The upheaval came ahead of a vote scheduled for Wednesday night in Parliament on legislation bundling together a new barrage of economic reforms — including a contentious streamlining of the Greek Civil Service. The bill must be passed if Athens is to secure the first installment of $10 billion in rescue loans approved last week by euro zone finance ministers.
Greece’s troika of foreign lenders — the European Commission, the European Central Bank and the International Monetary Fund — have pledged the country two bailouts worth a little more than $300 billion since the spring of 2010 but are dispensing the aid in tranches to keep the pressure on authorities to adhere to commitments to change.
The reforms that have most angered the unions are plans to put 25,000 civil servants, including teachers and municipal police officers, into a so-called mobility plan by the end of the year, docking their wages ahead of forced transfers or dismissals.
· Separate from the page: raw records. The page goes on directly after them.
Machine-learning estimates, not calculations

lanthanum sesquioxide (La₂O₃) [P3̄m1, trigonal], interstitial vanadium diffusion, hexagonal, q=+3
functional: estimated DFT (r2SCAN)
migration barrier: 1.7 eV

calcium difluoride (CaF₂) [Fm3̄m, cubic], V_{F}-mediated N_{F} diffusion, fluorite-type, q=+1
functional: surrogate DFT (r2SCAN)
migration barrier: 1.34 eV

beryllium monoxide (BeO) [P6₃mc, hexagonal], Sbᵢ diffusion, wurtzite, q=+1
functional: estimated hybrid DFT (HSE06)
migration barrier: 1.64 eV

gallium sesquioxide (Ga₂O₃) [C2/m, monoclinic], V_{O}-mediated Te_{O} diffusion, β-phase, q=0
functional: surrogate DFT (r2SCAN)
migration barrier: 3.65 eV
Machine-learning estimates, not calculations

- monoclinic HfO2 [P21/c], Y on Hf's site next to interstitial Na: surrogate HSE06 (remark: shallow levels aren't counted) 0/-1 ionization level above the VBM 5.65 eV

Calculated results with some random noise added

| Compound | Symmetry | System | Method | Remark | Result |
|---|---|---|---|---|---|
| zinc-blende GaP | - | complex of zinc substituting for gallium and a vacant phosphorus site | approximate HSE06 | v_P can rearrange into a lower defect | binding energy for Zn_Ga(-1) + v_P(+1) → Zn_Ga–v_P(0) 0.87 eV |
| 4H-SiC | P63mc | P_Si-Sc_Si complex | approximate HSE06 | - | pair binding energy at total charge +1 0.43 eV |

Surrogate-model predictions

{"compound": "NiSi₂(110) [Fm-3m] covered by FePt(100) [P4/mmm]", "method": "ML-estimated r²SCAN+rVV10", "separation work [J m⁻²]": 3.91}
{"compound": "NbTe₂(10-1) [C2/m] covered by TaSb₂(20-1) [C2/m]", "method": "ML-estimated r²SCAN+rVV10", "separation work [J m⁻²]": 0.7}
{"compound": "K₂SO₄(001) [Pnma] covered by PtSi(100) [Pnma]", "method": "ML-estimated r²SCAN+rVV10", "remark": "this method failed a lab check: work of separation", "separation work [J m⁻²]": 0.69}
{"compound": "Mg₃P₂(110) [Ia-3] covered by Na(110) [Im-3m]", "method": "ML-estimated r²SCAN+rVV10", "remark": "this method failed a lab check: work of separation", "separation work [J m⁻²]": 0.66}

Machine-learning estimates, not calculations

film of body-centered cubic Nb (100) on tetragonal Ta4N5 (001) | ML-estimated r²SCAN+rVV10 | W_sep 3.62 J m-2
film of tetragonal MnPd (110) on orthorhombic MoP2 (111) | ML-estimated r²SCAN+rVV10 | W_sep 2.69 J m-2
film of L12 VRh3 (110) on trigonal Ti2O (01-11) | ML-estimated r²SCAN+rVV10 | W_sep 4.24 J m-2
film of cubic LaB6 (111) on cubic CoAl2O4 (111) | ML-estimated r²SCAN+rVV10 (remark: this method failed a lab check: work of separation) | W_sep 1.29 J m-2
Pm-3m SrZrO3(100) on Fd-3m C(100) | ML-estimated r²SCAN+rVV10 | W_sep 2.22 J m-2
film of CsCl-type ErMg (100) on trigonal SrMg2As2 (0001) | ML-estimated r²SCAN+rVV10 (remark: this method failed a lab check: work of separation) | W_sep 1.52 J m-2
film of orthorhombic perovskite SrNbO3 (010) on FeB-type ZrGe (110) | ML-estimated r²SCAN+rVV10 | W_sep 1.82 J m-2
film of cubic PtP2 (110) on cubic GaAs (110) | ML-estimated r²SCAN+rVV10 | W_sep 1.75 J m-2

Estimates for ideal, clean interfaces

| compound | functional | remark | work of separation [J/m²] |
|---|---|---|---|
| I-42d AgAlSe2(101) on F-43m ScPdSb(110) | ML-predicted r2SCAN+rVV10 | - | 1.4 |
| LiPd(0001) (P6̄m2)/Sr(101̄1) (P6₃/mmc) junction | ML-predicted r2SCAN+rVV10 | - | 2.4 |
| Si₂N₂O(100) (Cmc2₁)/ScPO₄(110) (I4₁/amd) junction | ML-predicted r2SCAN+rVV10 | - | 1.9 |
| NiB(010) (Cmcm)/ZnAl₂O₄(100) (Fd3̄m) junction | ML-predicted r2SCAN+rVV10 | this method failed a lab check: work of separation | 1.2 |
Surrogate-model predictions

ML-predicted HSE06 predicts that the nearest-neighbour pair of Na at an interstitial site and C on the O sublattice in monoclinic HfO2 has a charge-conserving binding energy for C_O(-2) + Na_i(+1) → C_O–Na_i(-1) of 0.81 eV.
surrogate HSE06 predicts that the 1NN complex of a single Au atom replacing Si with an interstitial K atom in silicon has a binding energy associated with Au_Si(-1) + K_i(+1) → Au_Si–K_i(0) of 0.71 eV.
ML-HSE06 gives a complex of substitutional calcium on the indium sublattice and a vacancy on the indium site in bixbyite In2O3 (Ia-3) a Fermi-level-dependent binding energy at the conduction band's bottom of -0.97 eV.
estimated HSE06 predicts that the P_O-N_i pair in monoclinic ZrO2 (P21/c) has a complex binding energy for total charge +8 of -0.33 eV.
ML-predicted HSE06 predicts that the nearest-neighbour pair of a single P atom replacing Si and Cu on the Si sublattice in alpha-quartz SiO2 (P3221) has a binding energy of the complex formed via Cu_Si(-2) + P_Si(+1) → Cu_Si–P_Si(-1) of 2.44 eV.
ML-HSE06 gives the 1NN complex of the Cr_i defect with the Be-on-B substitution in cubic BN an energy gain upon Be_B(-1) + Cr_i(+1) → Be_B–Cr_i(0) of 1.31 eV.
ML-estimated HSE06 gives a complex of molybdenum at a gallium site and titanium replacing a gallium atom in β-Ga2O3 an energy lowering upon pairing, Mo_Ga(+2) + Ti_Ga(+1) → Mo_Ga–Ti_Ga(+3) of -0.69 eV.
ML-predicted HSE06 gives a nearest-neighbor pair of interstitial Na and a Zr_Al substitution in α-Al2O3 a binding energy of the complex formed via Zr_Al(-1) + Na_i(-1) → Zr_Al–Na_i(-2) of 1.48 eV.
ML-estimated HSE06 gives a nearest-neighbor pair of an extra, interstitial sodium atom and a missing beryllium atom in wurtzite BeO a binding energy (positive if they attract) (Fermi level at the valence band's top) of 0.33 eV.
surrogate HSE06 gives La substituting for Ga immediately neighbouring a single Be atom replacing Ga in alpha-GaN a Fermi-level-dependent binding energy at the valence band's top of 1.04 eV.
surrogate HSE06 predicts that a complex of germanium in place of one titanium atom and germanium at a titanium site in tetragonal SrTiO3 has a binding energy (positive if they attract) (Ge_Ti(0) + Ge_Ti(0) → Ge_Ti–Ge_Ti(0)) of -0.1 eV.
surrogate HSE06 gives O at an interstitial site as a nearest neighbour of Ti substituting for Y in cubic Y2O3 (Ia-3) a binding energy (positive if they attract) (Fermi level at mid-gap) of 0.96 eV.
None of the values below was calculated or measured; each is a machine-learned estimate of what the named method would yield. Some random noise has been added.

Using surrogate DFT-r2SCAN, we find that the best-site segregation energy (interface minus semiconductor interior) for the Cd/Si (100) heterointerface hosting the Ge-on-Si substitution (remark: an idealized interface) is about -0.3 eV.
Property: relaxed work of separation (impurity left on the energetically preferred surface); system: berlinite-structured AlPO4 (10-12) covered first with Al at an areal density of 8.9 nm^-2 and then with Mo (110) (remark: this method failed a lab check: a work of adhesion's change between two substrates); surrogate r2SCAN+rVV10 value: 1.5 J/m^2.
The entry for interstitial Cr located at the Si (111)/CaGe2 (CaSi2 type) boundary (remark: an idealized interface) records the surrogate DFT-r2SCAN segregation energy as -0.84 eV.
The predicted pairing energy for neutral defects (energy released on pairing) for a vacancy of Sn next to Si on O's site in alpha-SnO (P4/nmm), using surrogate DFT-HSE06, is about 2.3 eV.
Next is a defect pair of the Al interstitial and the vanadium interstitial in alpha-quartz SiO2 (P3_221), where surrogate DFT-HSE06 puts the binding energy (positive if they attract) (between neutral defects) at 0.53 eV.
For a system consisting of Fe on Si's site next to interstitial Nb in diamond cubic Si (Fd-3m), the surrogate DFT-HSE06 E<sub>bind</sub> (neutral pair from neutral constituents, positive = bound) is 2.4 eV.
For reference, the surrogate DFT-r2SCAN interfacial dopant segregation energy for Te at a site normally held by Si located at the Si (111)/WP2 boundary (remark: an idealized interface) is -1.8 eV.
Next is the RuAl (110)/In2O3 (110) (bixbyite type) stack with Ti at 0.17 monolayer coverage between the layers (remark: this method failed a lab check: a work of adhesion's change between two substrates), where surrogate r2SCAN+rVV10 puts the interfacial work of separation at about 2.6 J/m^2.
The surrogate DFT-HSE06 value of the binding energy (positive if they attract) (between neutral defects) for a platinum–sulfur defect pair (Pt_Si–S_Si) in diamond cubic Si is 1.7 eV.
For the Au_i defect placed at the Pd5B2 (relaxed from COD 1525620)-on-Si (111) interface (remark: an idealized interface), the segregation energy (energy change on moving the dopant from inside the semiconductor to its most stable interface site) expected from surrogate DFT-r2SCAN is -1.96 eV.
Surrogate DFT-HSE06 puts the incremental binding energy (separate cluster and interstitial minus the combined complex, all neutral) for one Ru atom in an interstitial position bound to a single Bi3V defect in diamond-cubic Ge (Fd-3m) at about 1.4 eV.
The surrogate DFT-HSE06 number for the binding energy (positive if they attract) (between neutral defects) of a vacancy of Si next to N on Si's site in zinc-blende SiGe (F-43m, an ordered alloy) is about 1.3 eV.

Estimated by a model fitted to DFT

At the ML-predicted HSE level, the (Ni_Si + F_Si) complex in zinc-blende Si0.5Ge0.5 (an ordered alloy) shows a binding energy of the complex (isolated defects minus complex) for (F_Si–Ni_Si)′′ formed from F_Si′ + Ni_Si′ of 0.66 eV.
According to ML-estimated HSE, the (V_P + Mg_Ga) complex in gallium phosphide (GaP) has a binding energy of the complex (isolated defects minus complex) for Fermi energy at mid-gap of 0.99 eV.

Machine-learning estimates, not calculations

## beta-Ga2O3 [C2/m], boron–carbon complex (B_Ga–C_O)
surrogate HSE06 hybrid DFT results
pairing energy (positive means attraction) for B_Ga^0 + C_O^4+ -> (B_Ga-C_O)^4+: 1.54 eV

## alpha-quartz GeO2 [P3121], vacancy of Ge next to interstitial Co
estimated HSE06 hybrid DFT results
pairing energy (positive means attraction) for v_Ge^4- + Co_i^1+ -> (v_Ge-Co_i)^3-: 4.54 eV

## quartz (SiO2) [P3221], niobium–lithium complex (Nb_Si–Li_i)
ML-HSE06 hybrid DFT results
pairing energy (positive means attraction) for Nb_Si^1- + Li_i^1+ -> (Nb_Si-Li_i)^0: 1.79 eV

## GaN, carbon–copper complex (C_N–Cu_i)
ML-estimated HSE06 hybrid DFT results
pairing energy (positive means attraction) for C_N^0 + Cu_i^2+ -> (C_N-Cu_i)^2+: 0.81 eV

## 4H-SiC [P63mc], B on Si's site next to Mg on Si's site
ML-predicted HSE06 hybrid DFT results
pairing energy (positive means attraction) for neutral pair from neutral constituents: 0.89 eV

## ZnO, germanium–lithium complex (Ge_Zn–Li_Zn)
ML-predicted HSE06 hybrid DFT results
pairing energy (positive means attraction) for neutral pair from neutral constituents: 3.28 eV

## 2H-MoS2 [P63/mmc], C on S's site next to interstitial Na
estimated HSE06 hybrid DFT results
remark: shallow levels aren't counted
charge-state transition level (0/1-) under the CBM: 0.73 eV

## α-Al2O3 [R-3c], C on O's site next to interstitial Na
surrogate HSE06 hybrid DFT results
pairing energy (positive means attraction) for neutral pair from neutral constituents: 5.23 eV

## BN [F-43m], beryllium–tungsten complex (Be_B–W_B)
ML-estimated HSE06 hybrid DFT results
pairing energy (positive means attraction) for Be_B^1- + W_B^2+ -> (Be_B-W_B)^1+: 1.45 eV

## C [Fd-3m], substitutional vanadium atom next to nitrogen in an interstitial position
estimated HSE06 hybrid DFT results
pairing energy (positive means attraction) for vanadium_C^1+ + N_i^0 -> (vanadium_C-N_i)^1+: 1.84 eV

## bixbyite In2O3 [Ia-3], C on In's site next to W on In's site
ML-estimated HSE06 hybrid DFT results
pairing energy (positive means attraction) for C_In^1+ + W_In^3+ -> (C_In-W_In)^4+: 0.2 eV

## ZnTe [F-43m], In on Zn's site next to Mo on Zn's site
estimated HSE06 hybrid DFT results
pairing energy (positive means attraction) for In_Zn^1+ + Mo_Zn^1- -> (In_Zn-Mo_Zn)^0: 0.37 eV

Surrogate-model predictions

Within ML-estimated r2SCAN+rVV10, ScB₂ (0001) deposited on CrB (021) is found to have an ideal work of separation of 6.69 J/m².
SmRh (100) deposited on Rh (100) was studied in ML-estimated r2SCAN+rVV10, where its ideal work of separation equals 4.6 J/m².
Within ML-estimated r2SCAN+rVV10, P63/mmc Ru(0001) on Pm-3m MgAg(100) is found to have an ideal work of separation of 3.03 J/m².
Cu₂GeTe₃ (101) deposited on PbI₂ (0001) [4H polytype] was studied in ML-estimated r2SCAN+rVV10 (remark: this method failed a lab check: work of separation), where its ideal work of separation equals 0.22 J/m².
Within ML-estimated r2SCAN+rVV10, Fm-3m Ag(100) on Pm-3m RuAl(110) is found to have an ideal work of separation of 2.86 J/m².
Within ML-estimated r2SCAN+rVV10, Pm-3m HoHg(110) on Pca21 ZrO2(110) (remark: this method failed a lab check: work of separation) is found to have an ideal work of separation of 2.56 J/m².
Within ML-estimated r2SCAN+rVV10, cubic HfO₂ (111) deposited on MgGeAs₂ (100) is found to have an ideal work of separation of 0.95 J/m².
Ba₃SnO (100) deposited on Sr₃BiN (100) was studied in ML-estimated r2SCAN+rVV10 (remark: this method failed a lab check: work of separation), where its ideal work of separation equals 1.06 J/m².
Within ML-estimated r2SCAN+rVV10, NbIr₃ (100) deposited on CuAl₂ (211) is found to have an ideal work of separation of 5.35 J/m².
Within ML-estimated r2SCAN+rVV10, LuRh₂ (111) deposited on rhombohedral InSe (0001) (remark: this method failed a lab check: work of separation) is found to have an ideal work of separation of 1.7 J/m².
Au (100) deposited on HoTl (110) was studied in ML-estimated r2SCAN+rVV10, where its ideal work of separation equals 2.75 J/m².
Pt (111) deposited on Ir (100) was studied in ML-estimated r2SCAN+rVV10, where its ideal work of separation equals 4.7 J/m².
Within ML-estimated r2SCAN+rVV10, V₃Ge (110) deposited on AlF₃ (101̄4) (remark: this method failed a lab check: work of separation) is found to have an ideal work of separation of 1.11 J/m².
Within ML-estimated r2SCAN+rVV10, Fd-3m HfW2(111) on R-3m NaRhO2(0001) (remark: this method failed a lab check: work of separation) is found to have an ideal work of separation of 1.83 J/m².
Within ML-estimated r2SCAN+rVV10, BiGaO₃ (001) deposited on NaNO₃ (101̄1) is found to have an ideal work of separation of 0.52 J/m².
Within ML-estimated r2SCAN+rVV10, Ac (111) deposited on TiSe (101̄0) is found to have an ideal work of separation of 1.66 J/m².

Estimated by a model fitted to DFT

crystal & space group & case & theory & remark & result \\
\hline
3C-silicon carbide & - & defect pair of Cl incorporated on the C sublattice and P incorporated on the Si sublattice (ClC–PSi) & ML-HSE06 hybrid DFT & shallow levels aren't counted & trap level E$_{t}$ − E$_{v}$ (+/0) 2.14 eV \\
alpha-quartz silica & P3$_{2}$21, #154 & defect pair of Al incorporated on the Si sublattice and the O self-interstitial (Al$_\text{Si}$–O$_\text{i}$) & ML-HSE06 hybrid DFT & shallow levels aren't counted & trap level E$_{t}$ − E$_{v}$ (2+/+) 0.24 eV \\
monoclinic HfO2 & P21/c & P on O's site next to interstitial Be & ML-predicted HSE06 hybrid DFT & shallow levels aren't counted & trap level E$_{t}$ − E$_{v}$ (+/-) 4.68 eV \\
hexagonal gallium nitride & - & defect pair of Lu incorporated on the Ga sublattice and the F interstitial (Lu$_\text{Ga}$–F$_\text{i}$) & ML-predicted HSE06 hybrid DFT & shallow levels aren't counted & trap level E$_{t}$ − E$_{v}$ (+/0) 0.58 eV \\
monoclinic gallium oxide & - & defect pair of C incorporated on the Ga sublattice and the Cr interstitial (C$_\text{Ga}$–Cr$_\text{i}$) & estimated HSE06 hybrid DFT & shallow levels aren't counted & trap level E$_{t}$ − E$_{v}$ (5+/4+) 0.06 eV \\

Estimated by a model fitted to DFT

Q: What does ML-estimated HSE06 give for a nearest-neighbor pair of W in place of one Hf atom and As in place of one Hf atom in monoclinic HfO2?
A: The binding energy associated with As_Hf(-1) + W_Hf(0) → As_Hf–W_Hf(-1) is 0.1 eV.

Q: What does estimated HSE06 give for Ca_C bound to a nearest-neighbour C vacancy [-2] in SiC (F-43m) (3C)?
A: The kinetic barrier to long-range diffusion is 4.41 eV.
Machine-learning estimates, not calculations

Formula  Theory  Remark  W_sep [J/m²]
P4/mmm TaRu(101)/Cmcm TaB(010)  ML-r2SCAN+rVV10  -  5.47
Fm-3m NiSi2(111)/Immm Na2PtO2(001)  ML-r2SCAN+rVV10  this method failed a lab check: work of separation  0.59
P63/mmc WB2(0001)/Fm-3m Co(111)  ML-r2SCAN+rVV10  -  5.4
Pm-3m Ni3Ge(100)/Fm-3m Rh(111)  ML-r2SCAN+rVV10  -  5
Cmcm Gd3NbO7(100)/P63/mmc LiO(11-20)  ML-r2SCAN+rVV10  -  1.62
I4/mmm TaNi2(001)/Fm-3m VN(100)  ML-r2SCAN+rVV10  -  3.09
Pm-3m YPt3(100)/I41/amd ScPO4(110)  ML-r2SCAN+rVV10  this method failed a lab check: work of separation  0.94
R-3m RbHoS2(0001)/P-3m1 SnSe2(0001)  ML-r2SCAN+rVV10  -  0.34
P63/mmc CuS(0001)/Fd-3m Bi2Ru2O7(111)  ML-r2SCAN+rVV10  -  1.73
Fm-3m Co2FeAl(110)/I4/mcm Cr5B3(001)  ML-r2SCAN+rVV10  -  5.26
Cmcm ScGe2(021)/P-62m CaP(10-10)  ML-r2SCAN+rVV10  this method failed a lab check: work of separation  1.58
Pt(001) on Hf-ended SrHfO3(101) (orthorhombic perovskite structure)  ML-r2SCAN+rVV10  this method failed a lab check: a work of adhesion's change between two substrates  1.75
F-43m ZnTe(100)/Fm-3m MgO(100)  ML-r2SCAN+rVV10  -  0.56
R-3m BaSiF6(11-20)/P-3m1 Pd3P2S8(0001)  ML-r2SCAN+rVV10  -  0.12
Pm-3m ZrRu(110)/P42/mnm SnO2(100)  ML-r2SCAN+rVV10  this method failed a lab check: work of separation  4.44
Fd-3m Ti2C(100)/Fm-3m Al(110)  ML-r2SCAN+rVV10  -  2.68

Another 15,000 workers are to be laid off by the end of 2014.
Local government employees have been occupying city buildings this week to protest the changes which, the unions say, will aggravate a deepening recession and add to the ranks of the unemployed who already account for more than 27 percent of the population.
“We will resist all those whose wrongheaded and dead-end choices have led the Greek people into poverty and wretchedness,” said the main private sector labor union, Gsee, which called the action with the civil servants’ union, Adedy.
A unilateral decision last month by Prime Minister Antonis Samaras to shut the state broadcaster ERT, putting some 2,700 employees out of work, nearly brought down his shaky coalition after the junior partner quit in protest. The debacle illustrated the difficulties the administration would have in honoring pledges to creditors to slash a Civil Service that has been cosseted for decades.
Despite the vehement opposition of unions and workers, Greece’s lenders, prodded by Germany, have pressed authorities to stay the course of reform. Public anger at austerity is expected to peak on Thursday when Germany’s finance minister, Wolfgang Schäuble, is to visit Athens.